KAFKA_BASE_64_ENCODE
Default: False
Base64 encode the raw crawl body from the crawlers. This is useful when crawling malformed utf8 encoded pages, where json encoding throws an error. If an error occurs when encoding the crawl object in the item pipeline, there will be an error thrown and the result will be dropped.
KAFKA_PRODUCER_BATCH_LINGER_MS
Default: 25
The time to wait between batching multiple requests into a single one sent to the Kafka cluster.
KAFKA_PRODUCER_BUFFER_BYTES
Default: 4 * 1024 * 1024
The size of the TCP send buffer when transmitting data to Kafka
Zookeeper¶
ZOOKEEPER_ASSIGN_PATH
Default: /scrapy-cluster/crawler/
The location to store Scrapy Cluster domain specific configuration within Zookeeper
ZOOKEEPER_ID
Default: all
The file identifier to read crawler specific configuration from. This file is located within the ZOOKEEPER_ASSIGN_PATH
folder above.
ZOOKEEPER_HOSTS
Default: localhost:2181
The zookeeper host to connect to.
Scheduler¶
SCHEDULER_PERSIST
Default: True
Determines whether to clear all Redis Queues when the Scrapy Scheduler is shut down. This will wipe all domain queues for a particular spider type.
SCHEDULER_QUEUE_REFRESH
Default: 10
How many seconds to wait before checking for new or expiring domain queues. This is also dictated by internal Scrapy processes, so setting this any lower does not guarantee a quicker refresh time.
SCHEDULER_QUEUE_TIMEOUT
Default: 3600
The number of seconds older domain queues are allowed to persist before they expire. This acts as a cache to clean out queues from memory that have not been used recently.

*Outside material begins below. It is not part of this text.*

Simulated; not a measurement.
{"formula": "Sc3MnIn3Ge2", "space_group": "P-62m", "property": "relaxed structure and formation energy", "method": {"name": "r²SCAN", "program": "dft", "known_error": "On magnetic metals in our tests, it missed measured formation enthalpies by 0.08 eV per atom and volumes by 2% on average. Its competing phases and elements may have used any of our builds. Put on one zero, their energies agreed within 0.13 meV per atom in nine of ten, but about one magnetic run in fifty ended in another state."}, "notes": ["A learned potential took the relaxation's first steps, and DFT finished it. No distortion of lower symmetry was looked for, except any that an order of spins or orbitals brings, so the crystal may be unstable against one.", "The hull is built from a list of measured and predicted phases of these elements, in the same method. Most of those were relaxed by a learned potential and then loosely by DFT, which in a few left the potential's cell as it was.", "In our tests the cohesive energies of 22 transition metals missed by 0.4 eV per atom on average, and a compound carries its elements' errors in proportion.", "The states at the Fermi level are averaged over about 0.1 eV.", "Our list of phases has no other structure of this formula, so none was compared.", "r²SCAN can give a metal moments that are too large, or that the real one lacks, and can choose the wrong order."], "structure": {"cell": {"a": 7.198, "c": 4.03}, "sites": [["Sc", "3f", 0.4081, 0, 0], ["Mn", "1a", 0, 0, 0], ["In", "3g", 0.7477, 0, 0.5], ["Ge", "2d", "1/3", "2/3", 0.5]], "relaxed_in": "r²SCAN", "before_relaxation": {"source": "a guess, made by putting other elements into a known structure and scaling its cell", "space_group": "P-62m", "cell": {"a": 6.986, "c": 4.198}, "sites": [["Sc", "3f", 0.4067, 0, 0], ["Mn", "1a", 0, 0, 0], ["In", "3g", 0.7695, 0, 0.5], ["Ge", "2d", "1/3", "2/3", 0.5]]}}, "values": {"formation_energy_eV_per_atom": -0.483, "energy_above_hull_meV_per_atom": 120, "cohesive_energy_eV_per_atom": 3.85, "band_gap_eV": 0.0, "states_at_fermi_level_per_eV_per_atom": 0.45, "unenhanced_sommerfeld_coefficient_mJ_per_K2_per_mol_of_atoms": 1.05, "density_g_per_cm3": 6.24, "volume_Å3_per_atom": 20.09, "magnetic_order": "antiferromagnetic", "kind_of_order_is_decided_in_this_method": true, "net_moment_μB_per_formula_unit": 0.0, "dimensions_of_bonding": 3, "is_polar": false, "nearest_neighbours_Å": {"Mn–In": 2.71, "In–Ge": 2.74, "Sc–Mn": 2.94}, "neighbours": {"Sc": "1 Mn at 2.94 Å, 4 Ge at 2.97 Å and 6 In (2 at 3.17 and 4 at 3.26 Å)", "Mn": "6 In at 2.71 Å and 3 Sc at 2.94 Å", "In": "2 Mn at 2.71 Å, 2 Ge at 2.74 Å, 2 In at 3.15 Å and 6 Sc (2 at 3.17 and 4 at 3.26 Å)", "Ge": "3 In at 2.74 Å and 6 Sc at 2.97 Å"}, "shortest_distances_of_other_pairs_Å": {"Sc–Sc": 3.78}, "lowest_mixture_of_other_formulas": [{"formula": "ScIn3", "space_group": "Pm-3m", "share_of_atoms": 0.444, "formation_energy_eV_per_atom": -0.396, "structure_is_from": "the Materials Project"}, {"formula": "ScMnGe", "space_group": "Pnma", "share_of_atoms": 0.333, "formation_energy_eV_per_atom": -0.687, "structure_is_by_analogy": true}, {"formula": "ScGe", "space_group": "Cmcm", "share_of_atoms": 0.222, "formation_energy_eV_per_atom": -0.895, "structure_is_from": "the Materials Project"}], "energy_above_that_mixture_meV_per_atom": 120}, "notes_on_the_results": {"notes": ["The formation energy is relative to hcp Sc (ferromagnetic in r²SCAN, unlike the real metal; the moments lower that metal by about 40 meV per Sc atom), antiferromagnetic δ-Mn (lower in r²SCAN than its usual form), tetragonal In and diamond Ge."]}, "run_times": {"relaxation_and_ground_state": ["The learned potential PET-OMat, first guess at the structure, which DFT may not use (9 atoms): 13 s on 4 vCPUs (AMD EPYC).", "r²SCAN single point (9 atoms, 96 k-points, spin-polarised): 37 s on 4 vCPUs (AMD EPYC).", "r²SCAN relaxation, 3 runs (spin-polarised): from 21 s (9 atoms, 270 k-points, 6 steps) to 42 s (18 atoms, 135 k-points, 5 steps) on 16 vCPUs (AMD EPYC), summing to 87 s.", "r²SCAN single point, 5 runs (18 atoms, spin-polarised): from 17 s (180 k-points, light settings) to 32 s (288 k-points) on 16 vCPUs (AMD EPYC), summing to 2.0 min.", "r²SCAN single point, 2 runs (9 atoms, spin-polarised): 31 s (360 k-points, light settings) and 66 s (588 k-points) on 4 vCPUs (AMD EPYC).", "r²SCAN single point with band energies (18 atoms, 288 k-points, bands at 72 k-points, spin-polarised): 55 s on 16 vCPUs (AMD EPYC).", "Together these used 80 vCPU-minutes."]}}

SCHEDULER_BACKLOG_BLACKLIST
Default: True
Allows blacklisted domains to be added back to Redis for future crawling. If set to False
, domains matching the Zookeeper based domain blacklist will not be added back in to Redis.
Throttle¶
QUEUE_HITS
Default: 10
When encountering an unknown domain, throttle the domain to X number of hits within the QUEUE_WINDOW
QUEUE_WINDOW
Default: 60
The number of seconds to count and retain cluster hits for a particular domain.
QUEUE_MODERATED
Default: True
Moderates the outbound domain request flow to evenly spread the QUEUE_HITS
throughout the QUEUE_WINDOW
.
DUPEFILTER_TIMEOUT
Default: 600
Number of seconds to keep crawlid specific duplication filters around after the latest crawl with that id has been conducted. Putting this setting too low may allow crawl jobs to crawl the same page due to the duplication filter being wiped out.
SCHEDULER_IP_REFRESH
Default: 60
The number of seconds to wait between refreshing the Scrapy process’s public IP address. Used when doing IP based throttling.
PUBLIC_IP_URL
Default: 'http://ip.42.pl/raw'
The default URL to grab the Crawler’s public IP Address from.
IP_ADDR_REGEX
Default: (\d{1,3}\.\d{1,3}\.\d{1,3}\.\d{1,3})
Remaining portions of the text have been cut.